Exercise description – Which lines of the records contain the word "theoretical"? Show each of them.

Records shown –
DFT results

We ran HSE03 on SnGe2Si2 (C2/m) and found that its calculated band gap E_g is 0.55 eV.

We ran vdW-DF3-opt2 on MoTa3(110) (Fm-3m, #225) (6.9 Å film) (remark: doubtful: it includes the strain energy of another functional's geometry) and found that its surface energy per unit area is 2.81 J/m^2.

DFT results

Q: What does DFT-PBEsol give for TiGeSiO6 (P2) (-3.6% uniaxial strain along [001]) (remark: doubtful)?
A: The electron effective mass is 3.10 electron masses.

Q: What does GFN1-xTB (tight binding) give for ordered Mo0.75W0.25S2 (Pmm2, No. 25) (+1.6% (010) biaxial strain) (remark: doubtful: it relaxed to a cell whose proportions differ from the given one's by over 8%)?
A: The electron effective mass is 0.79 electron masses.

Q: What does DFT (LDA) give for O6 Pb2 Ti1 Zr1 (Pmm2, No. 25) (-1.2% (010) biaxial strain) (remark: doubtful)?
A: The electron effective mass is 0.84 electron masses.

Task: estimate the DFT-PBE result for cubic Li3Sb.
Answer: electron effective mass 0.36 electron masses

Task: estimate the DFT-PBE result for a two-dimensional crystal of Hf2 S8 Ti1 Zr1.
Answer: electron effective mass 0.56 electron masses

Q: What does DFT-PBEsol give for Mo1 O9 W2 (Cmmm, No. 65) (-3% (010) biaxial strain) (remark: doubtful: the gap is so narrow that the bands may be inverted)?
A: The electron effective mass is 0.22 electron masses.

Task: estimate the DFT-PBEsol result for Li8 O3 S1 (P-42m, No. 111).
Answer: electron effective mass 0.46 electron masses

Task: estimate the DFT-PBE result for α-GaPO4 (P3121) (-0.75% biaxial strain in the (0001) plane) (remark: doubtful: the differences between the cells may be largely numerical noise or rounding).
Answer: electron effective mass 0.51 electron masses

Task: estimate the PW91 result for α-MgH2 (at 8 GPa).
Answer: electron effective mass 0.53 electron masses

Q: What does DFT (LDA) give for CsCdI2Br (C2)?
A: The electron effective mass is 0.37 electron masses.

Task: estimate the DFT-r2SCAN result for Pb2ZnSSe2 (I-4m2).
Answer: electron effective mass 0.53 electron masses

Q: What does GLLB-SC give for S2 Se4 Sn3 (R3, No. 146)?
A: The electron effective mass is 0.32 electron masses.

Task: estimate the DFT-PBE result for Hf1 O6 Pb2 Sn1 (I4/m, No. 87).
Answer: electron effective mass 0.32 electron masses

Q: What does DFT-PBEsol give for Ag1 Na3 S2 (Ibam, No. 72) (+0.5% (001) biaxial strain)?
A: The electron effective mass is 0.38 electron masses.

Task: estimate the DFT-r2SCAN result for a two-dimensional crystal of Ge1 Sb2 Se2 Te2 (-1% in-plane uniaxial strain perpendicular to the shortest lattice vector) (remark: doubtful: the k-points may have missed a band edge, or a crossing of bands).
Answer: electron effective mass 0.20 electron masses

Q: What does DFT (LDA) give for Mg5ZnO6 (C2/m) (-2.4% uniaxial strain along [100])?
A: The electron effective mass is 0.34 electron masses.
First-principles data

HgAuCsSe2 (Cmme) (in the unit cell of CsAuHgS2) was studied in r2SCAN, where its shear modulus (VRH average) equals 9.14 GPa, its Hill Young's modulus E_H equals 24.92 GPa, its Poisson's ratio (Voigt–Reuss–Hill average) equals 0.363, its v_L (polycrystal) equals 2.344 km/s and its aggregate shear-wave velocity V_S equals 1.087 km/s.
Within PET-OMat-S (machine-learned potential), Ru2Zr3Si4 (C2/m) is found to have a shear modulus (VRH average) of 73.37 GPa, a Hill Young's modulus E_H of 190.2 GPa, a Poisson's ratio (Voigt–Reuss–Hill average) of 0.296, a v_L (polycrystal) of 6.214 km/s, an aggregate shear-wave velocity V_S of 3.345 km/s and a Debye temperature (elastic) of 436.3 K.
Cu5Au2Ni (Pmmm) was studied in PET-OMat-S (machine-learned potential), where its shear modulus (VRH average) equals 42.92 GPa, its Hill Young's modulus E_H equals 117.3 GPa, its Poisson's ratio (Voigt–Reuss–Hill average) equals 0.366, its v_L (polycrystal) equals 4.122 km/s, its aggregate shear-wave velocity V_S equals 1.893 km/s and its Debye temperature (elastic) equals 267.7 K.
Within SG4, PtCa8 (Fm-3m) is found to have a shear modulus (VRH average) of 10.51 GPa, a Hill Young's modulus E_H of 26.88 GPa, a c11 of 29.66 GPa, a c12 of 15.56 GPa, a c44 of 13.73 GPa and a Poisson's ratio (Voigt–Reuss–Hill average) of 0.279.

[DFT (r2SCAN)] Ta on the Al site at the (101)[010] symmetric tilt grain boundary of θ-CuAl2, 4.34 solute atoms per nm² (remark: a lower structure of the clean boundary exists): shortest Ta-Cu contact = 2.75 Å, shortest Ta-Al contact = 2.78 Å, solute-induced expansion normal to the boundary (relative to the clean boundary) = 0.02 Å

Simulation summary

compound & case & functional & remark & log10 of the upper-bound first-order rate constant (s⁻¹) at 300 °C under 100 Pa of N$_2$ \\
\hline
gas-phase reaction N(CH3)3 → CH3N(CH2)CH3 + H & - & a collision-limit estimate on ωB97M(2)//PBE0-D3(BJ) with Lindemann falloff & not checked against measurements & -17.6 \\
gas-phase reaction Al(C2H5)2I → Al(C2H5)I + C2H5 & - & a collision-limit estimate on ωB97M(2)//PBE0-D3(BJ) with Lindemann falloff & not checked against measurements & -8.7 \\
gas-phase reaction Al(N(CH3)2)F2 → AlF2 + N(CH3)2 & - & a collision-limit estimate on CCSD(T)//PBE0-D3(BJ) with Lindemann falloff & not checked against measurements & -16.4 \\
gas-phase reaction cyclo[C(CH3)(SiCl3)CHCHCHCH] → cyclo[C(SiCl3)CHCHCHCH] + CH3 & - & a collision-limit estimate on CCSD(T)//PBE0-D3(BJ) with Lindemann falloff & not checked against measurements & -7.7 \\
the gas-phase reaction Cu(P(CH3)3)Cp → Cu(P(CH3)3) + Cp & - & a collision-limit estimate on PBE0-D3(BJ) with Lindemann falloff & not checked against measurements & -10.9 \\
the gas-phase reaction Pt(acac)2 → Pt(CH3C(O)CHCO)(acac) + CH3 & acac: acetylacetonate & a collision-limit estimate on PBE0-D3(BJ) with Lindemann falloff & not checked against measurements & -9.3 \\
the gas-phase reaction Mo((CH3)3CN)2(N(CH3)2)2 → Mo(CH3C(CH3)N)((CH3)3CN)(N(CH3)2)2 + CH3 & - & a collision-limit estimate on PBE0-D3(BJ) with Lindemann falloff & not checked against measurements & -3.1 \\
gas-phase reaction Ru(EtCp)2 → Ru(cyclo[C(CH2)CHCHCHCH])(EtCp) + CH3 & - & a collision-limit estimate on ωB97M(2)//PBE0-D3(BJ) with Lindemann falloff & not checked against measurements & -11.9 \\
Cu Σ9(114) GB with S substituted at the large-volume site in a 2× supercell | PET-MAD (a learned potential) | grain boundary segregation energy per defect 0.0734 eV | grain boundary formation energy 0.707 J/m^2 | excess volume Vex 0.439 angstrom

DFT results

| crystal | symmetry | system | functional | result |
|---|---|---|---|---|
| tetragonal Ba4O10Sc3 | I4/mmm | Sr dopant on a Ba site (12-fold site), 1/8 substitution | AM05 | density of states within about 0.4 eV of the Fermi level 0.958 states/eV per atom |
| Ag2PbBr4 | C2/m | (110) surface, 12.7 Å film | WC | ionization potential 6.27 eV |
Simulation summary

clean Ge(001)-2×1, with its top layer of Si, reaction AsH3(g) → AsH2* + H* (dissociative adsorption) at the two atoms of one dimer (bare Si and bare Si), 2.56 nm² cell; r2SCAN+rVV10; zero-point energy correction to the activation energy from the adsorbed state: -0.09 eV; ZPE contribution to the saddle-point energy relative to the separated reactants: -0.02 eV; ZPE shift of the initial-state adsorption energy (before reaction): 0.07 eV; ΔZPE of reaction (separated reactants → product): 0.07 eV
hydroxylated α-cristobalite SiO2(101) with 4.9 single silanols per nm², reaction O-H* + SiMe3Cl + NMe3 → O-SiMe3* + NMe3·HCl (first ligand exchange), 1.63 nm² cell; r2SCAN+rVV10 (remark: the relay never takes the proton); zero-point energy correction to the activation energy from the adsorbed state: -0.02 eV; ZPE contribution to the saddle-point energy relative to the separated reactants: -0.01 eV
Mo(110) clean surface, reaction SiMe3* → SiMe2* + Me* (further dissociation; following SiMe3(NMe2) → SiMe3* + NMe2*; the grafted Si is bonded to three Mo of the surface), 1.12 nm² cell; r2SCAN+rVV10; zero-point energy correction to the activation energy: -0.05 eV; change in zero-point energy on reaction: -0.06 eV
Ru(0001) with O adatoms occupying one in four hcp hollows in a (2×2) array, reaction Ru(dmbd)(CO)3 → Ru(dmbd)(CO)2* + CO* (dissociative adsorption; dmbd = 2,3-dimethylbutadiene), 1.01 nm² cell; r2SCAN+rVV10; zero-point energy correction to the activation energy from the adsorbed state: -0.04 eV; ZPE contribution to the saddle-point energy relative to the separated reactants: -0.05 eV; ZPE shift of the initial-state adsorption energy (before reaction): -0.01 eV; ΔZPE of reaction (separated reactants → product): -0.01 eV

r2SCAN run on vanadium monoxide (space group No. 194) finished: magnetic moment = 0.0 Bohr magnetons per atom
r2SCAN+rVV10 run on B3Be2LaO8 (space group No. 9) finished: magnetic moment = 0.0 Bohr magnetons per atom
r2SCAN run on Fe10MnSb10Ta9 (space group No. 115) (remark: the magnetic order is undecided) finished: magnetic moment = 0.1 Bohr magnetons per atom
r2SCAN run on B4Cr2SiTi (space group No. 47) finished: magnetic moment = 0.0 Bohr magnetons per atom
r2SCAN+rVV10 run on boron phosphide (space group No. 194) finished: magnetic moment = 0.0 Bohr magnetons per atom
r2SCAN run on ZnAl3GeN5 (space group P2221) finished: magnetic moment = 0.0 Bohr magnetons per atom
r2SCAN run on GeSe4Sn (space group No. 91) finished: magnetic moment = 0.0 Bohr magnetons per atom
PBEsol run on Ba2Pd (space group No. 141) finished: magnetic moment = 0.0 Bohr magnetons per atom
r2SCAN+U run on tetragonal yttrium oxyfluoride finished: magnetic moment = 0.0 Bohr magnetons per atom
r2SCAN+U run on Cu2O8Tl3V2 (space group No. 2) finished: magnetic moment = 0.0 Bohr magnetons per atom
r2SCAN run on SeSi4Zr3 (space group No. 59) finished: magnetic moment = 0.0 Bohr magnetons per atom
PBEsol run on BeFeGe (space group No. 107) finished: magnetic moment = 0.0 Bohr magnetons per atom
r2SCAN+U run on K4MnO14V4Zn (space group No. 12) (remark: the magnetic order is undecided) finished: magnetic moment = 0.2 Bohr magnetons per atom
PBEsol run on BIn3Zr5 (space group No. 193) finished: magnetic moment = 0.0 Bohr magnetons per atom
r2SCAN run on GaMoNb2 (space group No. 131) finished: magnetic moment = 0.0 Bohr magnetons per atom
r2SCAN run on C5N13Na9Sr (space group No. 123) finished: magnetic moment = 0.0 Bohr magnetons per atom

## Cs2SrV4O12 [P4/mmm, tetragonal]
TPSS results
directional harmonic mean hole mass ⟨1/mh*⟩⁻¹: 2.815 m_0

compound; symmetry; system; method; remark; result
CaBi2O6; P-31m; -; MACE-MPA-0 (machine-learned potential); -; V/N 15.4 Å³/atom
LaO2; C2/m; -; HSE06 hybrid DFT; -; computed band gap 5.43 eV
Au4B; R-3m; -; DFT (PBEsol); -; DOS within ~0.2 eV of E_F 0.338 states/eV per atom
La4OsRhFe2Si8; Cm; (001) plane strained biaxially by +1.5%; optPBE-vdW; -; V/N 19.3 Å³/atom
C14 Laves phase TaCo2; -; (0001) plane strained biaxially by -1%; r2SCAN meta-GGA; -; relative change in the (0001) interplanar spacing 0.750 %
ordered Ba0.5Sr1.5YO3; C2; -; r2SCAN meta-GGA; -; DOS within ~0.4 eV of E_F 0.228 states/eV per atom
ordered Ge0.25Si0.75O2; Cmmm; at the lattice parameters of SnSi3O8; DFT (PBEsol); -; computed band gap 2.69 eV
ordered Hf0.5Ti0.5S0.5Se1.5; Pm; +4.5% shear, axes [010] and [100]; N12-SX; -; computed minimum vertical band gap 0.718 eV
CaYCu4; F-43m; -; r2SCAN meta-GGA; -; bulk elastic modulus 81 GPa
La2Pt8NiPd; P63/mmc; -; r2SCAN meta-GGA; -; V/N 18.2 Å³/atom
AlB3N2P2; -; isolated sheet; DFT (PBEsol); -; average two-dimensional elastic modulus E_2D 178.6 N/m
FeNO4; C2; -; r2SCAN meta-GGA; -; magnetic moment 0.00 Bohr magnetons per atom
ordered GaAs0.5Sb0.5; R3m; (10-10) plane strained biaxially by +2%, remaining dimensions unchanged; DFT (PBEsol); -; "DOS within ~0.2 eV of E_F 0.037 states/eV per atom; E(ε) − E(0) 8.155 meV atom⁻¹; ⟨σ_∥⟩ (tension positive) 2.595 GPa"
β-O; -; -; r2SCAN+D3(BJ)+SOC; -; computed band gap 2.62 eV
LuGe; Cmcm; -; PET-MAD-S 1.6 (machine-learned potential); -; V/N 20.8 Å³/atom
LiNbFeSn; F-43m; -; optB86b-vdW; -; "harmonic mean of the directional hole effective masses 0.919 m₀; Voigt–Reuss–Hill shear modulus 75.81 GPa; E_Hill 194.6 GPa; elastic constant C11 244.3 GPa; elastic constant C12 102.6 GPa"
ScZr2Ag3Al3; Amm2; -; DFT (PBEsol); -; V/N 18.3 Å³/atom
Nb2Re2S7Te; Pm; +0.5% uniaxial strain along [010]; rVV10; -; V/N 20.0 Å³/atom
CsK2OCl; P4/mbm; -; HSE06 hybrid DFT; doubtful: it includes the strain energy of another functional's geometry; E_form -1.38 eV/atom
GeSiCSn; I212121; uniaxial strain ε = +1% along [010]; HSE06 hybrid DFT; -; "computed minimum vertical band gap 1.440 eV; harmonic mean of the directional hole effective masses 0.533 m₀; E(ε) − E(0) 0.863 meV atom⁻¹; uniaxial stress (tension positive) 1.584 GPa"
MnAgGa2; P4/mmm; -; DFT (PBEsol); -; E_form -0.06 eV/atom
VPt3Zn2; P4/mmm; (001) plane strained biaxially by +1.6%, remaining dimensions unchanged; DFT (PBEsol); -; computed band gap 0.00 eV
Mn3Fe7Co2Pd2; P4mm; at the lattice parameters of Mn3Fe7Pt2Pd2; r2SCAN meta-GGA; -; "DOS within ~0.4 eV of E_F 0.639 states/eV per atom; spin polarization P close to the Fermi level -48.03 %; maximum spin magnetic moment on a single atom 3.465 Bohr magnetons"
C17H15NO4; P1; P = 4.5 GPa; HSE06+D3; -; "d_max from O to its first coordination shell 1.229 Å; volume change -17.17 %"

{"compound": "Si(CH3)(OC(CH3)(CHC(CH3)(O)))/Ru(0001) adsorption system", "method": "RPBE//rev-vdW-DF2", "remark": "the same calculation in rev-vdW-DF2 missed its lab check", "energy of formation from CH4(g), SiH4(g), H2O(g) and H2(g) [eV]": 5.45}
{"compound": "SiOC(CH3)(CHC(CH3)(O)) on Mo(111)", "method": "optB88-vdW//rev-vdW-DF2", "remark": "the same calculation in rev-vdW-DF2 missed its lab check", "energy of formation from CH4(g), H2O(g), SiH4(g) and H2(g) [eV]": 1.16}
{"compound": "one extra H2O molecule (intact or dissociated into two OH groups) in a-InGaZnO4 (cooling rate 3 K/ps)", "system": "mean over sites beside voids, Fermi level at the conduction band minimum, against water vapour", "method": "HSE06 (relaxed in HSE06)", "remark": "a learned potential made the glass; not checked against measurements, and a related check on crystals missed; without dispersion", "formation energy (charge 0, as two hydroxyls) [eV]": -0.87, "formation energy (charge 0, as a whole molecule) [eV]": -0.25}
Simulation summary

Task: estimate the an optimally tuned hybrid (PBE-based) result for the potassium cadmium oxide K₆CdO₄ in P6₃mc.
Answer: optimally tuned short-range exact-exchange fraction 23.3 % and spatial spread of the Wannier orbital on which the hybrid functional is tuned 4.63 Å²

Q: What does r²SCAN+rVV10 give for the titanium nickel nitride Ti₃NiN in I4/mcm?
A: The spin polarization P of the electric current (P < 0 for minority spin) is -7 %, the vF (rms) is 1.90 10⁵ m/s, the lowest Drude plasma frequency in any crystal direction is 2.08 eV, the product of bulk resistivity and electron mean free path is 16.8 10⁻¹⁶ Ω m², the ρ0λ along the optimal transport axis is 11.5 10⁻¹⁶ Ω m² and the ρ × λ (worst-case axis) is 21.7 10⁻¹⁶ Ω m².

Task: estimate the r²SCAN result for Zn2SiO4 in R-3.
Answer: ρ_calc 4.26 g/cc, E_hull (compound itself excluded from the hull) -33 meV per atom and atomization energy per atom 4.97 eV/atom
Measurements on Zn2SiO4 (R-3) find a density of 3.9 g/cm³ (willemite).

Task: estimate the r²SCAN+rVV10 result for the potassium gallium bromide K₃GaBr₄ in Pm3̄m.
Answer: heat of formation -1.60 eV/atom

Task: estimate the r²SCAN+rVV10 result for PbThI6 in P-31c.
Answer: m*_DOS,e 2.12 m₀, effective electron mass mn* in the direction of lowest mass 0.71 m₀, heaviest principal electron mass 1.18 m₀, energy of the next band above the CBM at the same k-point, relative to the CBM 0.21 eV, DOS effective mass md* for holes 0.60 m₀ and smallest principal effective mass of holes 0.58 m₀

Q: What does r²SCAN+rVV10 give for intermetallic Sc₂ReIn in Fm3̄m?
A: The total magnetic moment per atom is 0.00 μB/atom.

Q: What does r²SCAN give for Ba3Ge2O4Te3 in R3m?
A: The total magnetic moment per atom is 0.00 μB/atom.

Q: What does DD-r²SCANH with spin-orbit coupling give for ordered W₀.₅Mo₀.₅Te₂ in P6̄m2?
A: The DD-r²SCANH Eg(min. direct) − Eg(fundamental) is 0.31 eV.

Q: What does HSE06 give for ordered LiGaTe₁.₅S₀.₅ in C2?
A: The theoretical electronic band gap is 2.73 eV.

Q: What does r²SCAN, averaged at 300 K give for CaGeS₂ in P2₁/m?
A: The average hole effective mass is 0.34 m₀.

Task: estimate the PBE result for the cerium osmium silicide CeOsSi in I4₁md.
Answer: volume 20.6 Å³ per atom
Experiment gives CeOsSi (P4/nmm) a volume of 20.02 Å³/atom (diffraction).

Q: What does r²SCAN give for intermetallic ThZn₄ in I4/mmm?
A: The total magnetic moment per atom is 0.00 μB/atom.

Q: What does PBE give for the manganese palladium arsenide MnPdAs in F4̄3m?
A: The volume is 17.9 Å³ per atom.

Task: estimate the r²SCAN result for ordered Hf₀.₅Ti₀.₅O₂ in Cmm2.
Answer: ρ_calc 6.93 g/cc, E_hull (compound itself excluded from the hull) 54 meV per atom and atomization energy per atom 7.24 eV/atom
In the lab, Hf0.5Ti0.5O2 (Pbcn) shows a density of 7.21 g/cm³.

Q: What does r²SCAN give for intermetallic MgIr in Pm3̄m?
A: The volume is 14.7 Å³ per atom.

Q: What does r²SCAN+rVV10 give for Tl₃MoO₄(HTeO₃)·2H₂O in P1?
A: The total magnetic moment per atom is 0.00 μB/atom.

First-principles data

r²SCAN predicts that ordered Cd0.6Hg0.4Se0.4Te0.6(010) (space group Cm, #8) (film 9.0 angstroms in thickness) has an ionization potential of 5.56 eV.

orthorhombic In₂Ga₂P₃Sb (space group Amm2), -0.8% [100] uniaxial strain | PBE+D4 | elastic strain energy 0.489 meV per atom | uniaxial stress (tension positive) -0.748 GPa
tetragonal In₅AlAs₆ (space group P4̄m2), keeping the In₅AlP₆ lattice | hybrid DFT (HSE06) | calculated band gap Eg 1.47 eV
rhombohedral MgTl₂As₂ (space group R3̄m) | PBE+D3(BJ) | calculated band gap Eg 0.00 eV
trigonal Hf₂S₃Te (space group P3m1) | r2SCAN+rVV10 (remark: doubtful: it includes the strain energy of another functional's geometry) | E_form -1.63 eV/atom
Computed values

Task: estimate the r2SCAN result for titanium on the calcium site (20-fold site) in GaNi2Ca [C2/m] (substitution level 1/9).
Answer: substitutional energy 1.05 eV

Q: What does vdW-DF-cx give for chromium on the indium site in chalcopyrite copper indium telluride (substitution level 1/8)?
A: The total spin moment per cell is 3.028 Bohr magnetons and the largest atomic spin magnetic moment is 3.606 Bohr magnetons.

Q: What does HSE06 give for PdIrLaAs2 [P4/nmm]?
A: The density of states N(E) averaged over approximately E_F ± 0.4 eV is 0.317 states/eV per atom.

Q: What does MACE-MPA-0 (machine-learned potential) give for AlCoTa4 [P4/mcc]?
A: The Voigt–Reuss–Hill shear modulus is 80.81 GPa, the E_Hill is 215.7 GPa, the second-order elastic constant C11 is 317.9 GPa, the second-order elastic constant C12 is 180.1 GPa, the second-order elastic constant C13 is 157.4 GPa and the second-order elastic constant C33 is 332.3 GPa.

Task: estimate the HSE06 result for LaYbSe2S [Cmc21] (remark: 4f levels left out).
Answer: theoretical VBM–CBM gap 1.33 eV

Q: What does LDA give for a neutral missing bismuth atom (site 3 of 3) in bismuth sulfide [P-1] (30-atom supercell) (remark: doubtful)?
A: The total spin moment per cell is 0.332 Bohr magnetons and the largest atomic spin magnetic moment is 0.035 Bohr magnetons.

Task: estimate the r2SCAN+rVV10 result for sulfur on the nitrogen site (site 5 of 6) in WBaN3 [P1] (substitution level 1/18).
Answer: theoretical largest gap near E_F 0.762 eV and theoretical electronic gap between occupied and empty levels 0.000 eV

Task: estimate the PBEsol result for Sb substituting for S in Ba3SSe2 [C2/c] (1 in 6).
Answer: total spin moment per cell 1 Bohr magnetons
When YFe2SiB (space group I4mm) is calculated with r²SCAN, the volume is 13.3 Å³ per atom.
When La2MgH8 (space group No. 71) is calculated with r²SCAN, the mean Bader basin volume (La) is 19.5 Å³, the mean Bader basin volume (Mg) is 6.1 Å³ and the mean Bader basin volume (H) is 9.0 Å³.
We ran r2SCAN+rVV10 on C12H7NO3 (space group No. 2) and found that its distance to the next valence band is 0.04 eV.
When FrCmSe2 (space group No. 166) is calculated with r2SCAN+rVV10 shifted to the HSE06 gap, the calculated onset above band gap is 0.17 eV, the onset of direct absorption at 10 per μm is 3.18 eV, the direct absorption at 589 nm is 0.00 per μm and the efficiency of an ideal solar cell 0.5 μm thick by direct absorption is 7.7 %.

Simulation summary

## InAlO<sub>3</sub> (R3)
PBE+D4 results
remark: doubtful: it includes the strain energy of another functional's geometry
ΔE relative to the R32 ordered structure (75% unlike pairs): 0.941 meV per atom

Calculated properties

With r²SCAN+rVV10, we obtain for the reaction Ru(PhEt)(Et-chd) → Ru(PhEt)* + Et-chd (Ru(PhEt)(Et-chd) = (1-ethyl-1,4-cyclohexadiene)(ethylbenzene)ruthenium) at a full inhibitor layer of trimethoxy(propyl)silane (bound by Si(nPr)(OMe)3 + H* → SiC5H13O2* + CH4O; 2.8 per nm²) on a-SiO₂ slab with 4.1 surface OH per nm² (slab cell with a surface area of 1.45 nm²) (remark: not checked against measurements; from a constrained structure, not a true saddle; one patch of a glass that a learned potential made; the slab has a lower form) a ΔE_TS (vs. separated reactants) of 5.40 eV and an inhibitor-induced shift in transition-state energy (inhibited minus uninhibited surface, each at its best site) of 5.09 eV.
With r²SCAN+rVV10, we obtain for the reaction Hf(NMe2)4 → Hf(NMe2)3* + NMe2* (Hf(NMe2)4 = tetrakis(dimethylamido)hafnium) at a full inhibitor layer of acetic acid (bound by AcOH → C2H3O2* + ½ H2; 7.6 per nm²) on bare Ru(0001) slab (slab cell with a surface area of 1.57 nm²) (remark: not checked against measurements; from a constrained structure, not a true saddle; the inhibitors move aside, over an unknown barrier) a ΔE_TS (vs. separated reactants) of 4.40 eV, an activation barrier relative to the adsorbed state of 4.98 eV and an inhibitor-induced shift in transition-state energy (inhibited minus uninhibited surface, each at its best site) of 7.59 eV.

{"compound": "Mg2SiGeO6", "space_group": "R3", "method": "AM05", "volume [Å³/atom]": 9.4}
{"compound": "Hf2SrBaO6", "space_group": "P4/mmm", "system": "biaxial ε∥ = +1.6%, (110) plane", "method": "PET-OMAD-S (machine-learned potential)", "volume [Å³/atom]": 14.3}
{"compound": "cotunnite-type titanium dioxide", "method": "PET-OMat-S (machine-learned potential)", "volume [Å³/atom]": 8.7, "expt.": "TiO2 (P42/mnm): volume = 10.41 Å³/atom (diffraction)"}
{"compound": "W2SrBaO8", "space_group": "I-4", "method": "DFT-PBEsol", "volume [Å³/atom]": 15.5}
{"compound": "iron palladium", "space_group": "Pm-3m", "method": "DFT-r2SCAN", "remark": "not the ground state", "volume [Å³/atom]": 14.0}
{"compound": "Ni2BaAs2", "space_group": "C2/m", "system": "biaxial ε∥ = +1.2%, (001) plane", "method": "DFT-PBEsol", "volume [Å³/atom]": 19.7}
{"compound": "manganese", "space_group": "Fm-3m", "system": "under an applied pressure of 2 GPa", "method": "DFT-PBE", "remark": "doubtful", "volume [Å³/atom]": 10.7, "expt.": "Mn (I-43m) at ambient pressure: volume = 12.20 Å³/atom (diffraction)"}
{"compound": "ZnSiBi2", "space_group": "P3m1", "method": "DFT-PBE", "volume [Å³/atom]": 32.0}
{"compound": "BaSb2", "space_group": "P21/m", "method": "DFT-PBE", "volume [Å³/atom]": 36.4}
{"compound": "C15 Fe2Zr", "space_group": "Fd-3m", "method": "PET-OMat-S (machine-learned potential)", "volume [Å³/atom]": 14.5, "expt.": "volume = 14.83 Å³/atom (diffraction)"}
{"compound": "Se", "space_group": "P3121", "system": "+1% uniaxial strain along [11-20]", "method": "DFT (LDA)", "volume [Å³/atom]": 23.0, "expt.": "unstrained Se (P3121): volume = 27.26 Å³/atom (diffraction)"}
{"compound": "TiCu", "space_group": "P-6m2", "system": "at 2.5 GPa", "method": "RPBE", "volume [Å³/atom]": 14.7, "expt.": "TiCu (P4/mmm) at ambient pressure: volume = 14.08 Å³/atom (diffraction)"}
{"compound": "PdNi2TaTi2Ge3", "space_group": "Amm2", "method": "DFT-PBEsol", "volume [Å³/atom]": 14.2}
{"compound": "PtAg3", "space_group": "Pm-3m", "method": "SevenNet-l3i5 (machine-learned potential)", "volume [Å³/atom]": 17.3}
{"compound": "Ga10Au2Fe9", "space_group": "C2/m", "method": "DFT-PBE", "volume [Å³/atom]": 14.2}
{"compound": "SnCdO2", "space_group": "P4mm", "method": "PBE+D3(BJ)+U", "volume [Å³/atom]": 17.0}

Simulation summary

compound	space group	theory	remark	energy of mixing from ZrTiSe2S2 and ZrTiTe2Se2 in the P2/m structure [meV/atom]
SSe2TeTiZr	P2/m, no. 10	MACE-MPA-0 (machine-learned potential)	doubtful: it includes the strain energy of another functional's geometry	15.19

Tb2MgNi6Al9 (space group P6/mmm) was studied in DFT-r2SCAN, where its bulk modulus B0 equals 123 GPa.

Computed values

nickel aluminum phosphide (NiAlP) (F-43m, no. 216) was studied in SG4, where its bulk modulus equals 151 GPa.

Worked solution –
A: The theoretical electronic band gap is 2.73 eV.
Answer: theoretical VBM–CBM gap 1.33 eV
Answer: theoretical largest gap near E_F 0.762 eV and theoretical electronic gap between occupied and empty levels 0.000 eV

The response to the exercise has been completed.